Page filters for BookReader mobile let you read in a “dark mode”
https://twitter.com/openlibrary/status/1280184861957828608

Then I worked on the generic demo feature; a particular demo for BookReader which allows you to choose a book  from the Internet Archive servers to be displayed, by simply adding the book id in the URL as a parameter (#356). This allowed the right to left e2e test to be merged and proved to be useful for manually testing the text selection plugin. In this period I also fixed two page flipping issues: one more critical (when flipping pages in quick succession the pages started turning back and forth randomly) (#386), and the other one less urgent, but it was an issue a user specifically pointed out (in an old BookReader demo it was impossible to turn pages at all) (#383). Another issue I solved was BookReader not correctly displaying high resolution images on high resolution displays (#378).

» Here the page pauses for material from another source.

DFT results

According to HSE06+D3, BF<sub>2</sub> (P2<sub>1</sub>/c, #14) (at p = 2 GPa) (remark: doubtful: it relaxed to a cell whose proportions differ from the given one's by over 8%) has a calculated E<sub>gap</sub> of 6.79 eV. According to HSE06 hybrid DFT, MgO (Fm-3m) (+1.5% shear strain between [001] and [110]) has a calculated E<sub>gap</sub> of 6.45 eV. In experiments on unstrained MgO (Fm-3m), the band gap is 7.7 eV (direct, optical). According to N12-SX, copper aluminum telluride (P-4m2, #115) has a calculated E<sub>gap</sub> of 1.71 eV. In experiments on CuAlTe2 (I-42d), the band gap is 2.06 eV. At the PBEsol+DMFT level, Hf2Nb2VN5 (P3m1) shows a calculated E<sub>gap</sub> of 0.00 eV. At the HSE06 hybrid DFT level, thortveitite-type Sc2Ge2O7 (C2/m) shows a calculated E<sub>gap</sub> of 6.36 eV. At the HISS level, InPd<sub>6</sub>V (P4/mmm, #123) shows a calculated E<sub>gap</sub> of 0.00 eV. At the HSE06 hybrid DFT level, Ag<sub>4</sub>Si (I-42m, #121) shows a calculated E<sub>gap</sub> of 0.00 eV. According to DFT (PBEsol), α-quartz SiO2 (P3221) (at 12 GPa) has a calculated E<sub>gap</sub> of 6.29 eV. In the lab, SiO2 (quartz, P3121) at ambient pressure shows a band gap of 9.0 eV (approximate). At the HSE06 hybrid DFT level, Rb2AgAlI6 (Fm-3m) shows a calculated E<sub>gap</sub> of 0.80 eV. According to N12, Zr<sub>4</sub>B<sub>2</sub>TeSe (P-6m2, #187) (lattice fixed to that of Zr<sub>4</sub>C<sub>2</sub>TeSe) has a calculated E<sub>gap</sub> of 0.00 eV. According to HSEsol, L21 SnCuRh<sub>2</sub> has a calculated E<sub>gap</sub> of 0.00 eV. At the HSE06 hybrid DFT level, ZrSr<sub>2</sub>O<sub>3</sub>F<sub>2</sub> (P4/nmm, #129) shows a calculated E<sub>gap</sub> of 5.18 eV.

Open source project experience

One aspect I really enjoyed of my GSoC is the all-around experience of working on an open source project. This includes leaving more approachable tasks for the occasional member of the community to take on and helping them out. Also, I found it interesting working with other members of the team aside from my mentor, both for more technical reasons and for help in UI designing and feedback about the user experience: I always liked having more points of view about my work. Moreover, direct user feedback from the users, which showed appreciation for the new implemented features (such as BookReader “dark mode”), was very motivating and pushed me to do better in the following tasks.

Text selection layer

The normally invisible text layer shown red here for debugging

The biggest feature of my GSoC was implementing the ability to select text directly on the page image from BookReader for public domain books, in order to copy and paste it elsewhere (#367). This was made possible because Internet Archive books have information about each word and its placement in the page, which is collected by doing OCR. To implement this feature we decided to use an invisible text layer placed on top of the page image, with words being correctly positioned and scaled. This made it possible to use the browser’s text selection system instead of creating a new one. The text layer on top of the page was implemented using an SVG element, with subelements for each paragraph and word in the page. The use of the SVG instead of normal html text elements made it a lot easier to overcome most of the problems we expected to find regarding the correct placement and scaling of words in the layer.

I started working sporadically on this feature since the start of July and this led to having a workable demo by the first day of August. The rest of the month of August was spent refining this feature to make it production-ready. This included refining word placement in the layer, adding unit tests, adding support for more browsers, refactoring some functions, making the experience more fluid, making the selected text to be accurate for newlines and spaces on copy. The most challenging part was probably to integrate well the text selection actions in the two page view of BookReader, without disrupting the click-to-flip-page and other functionalities related to mouse-click events.

This feature is currently in internal testing, and scheduled for release in the next few weeks.

The text selection experience

Conclusions

Overall, I was extremely satisfied with my GSoC at the Internet Archive. It was a great opportunity to learn new things for me. I got much more fluent in JavaScript and CSS, thanks to both my mentor and using these languages in practice while coding. I learnt a lot about working on an open source project, but a part that I probably found really interesting was attending and participating in the decision making processes, even about projects I was not involved in. It was also interesting for me to apply concepts I had studied on a more theoretical level at university in a real workplace environment.

To sum things up, the ability to work on something I liked that had an impact on users and the ability to learn useful things for my personal development really made this experience worthwhile for me. I would 100% recommend doing a GSoC at the Internet Archive!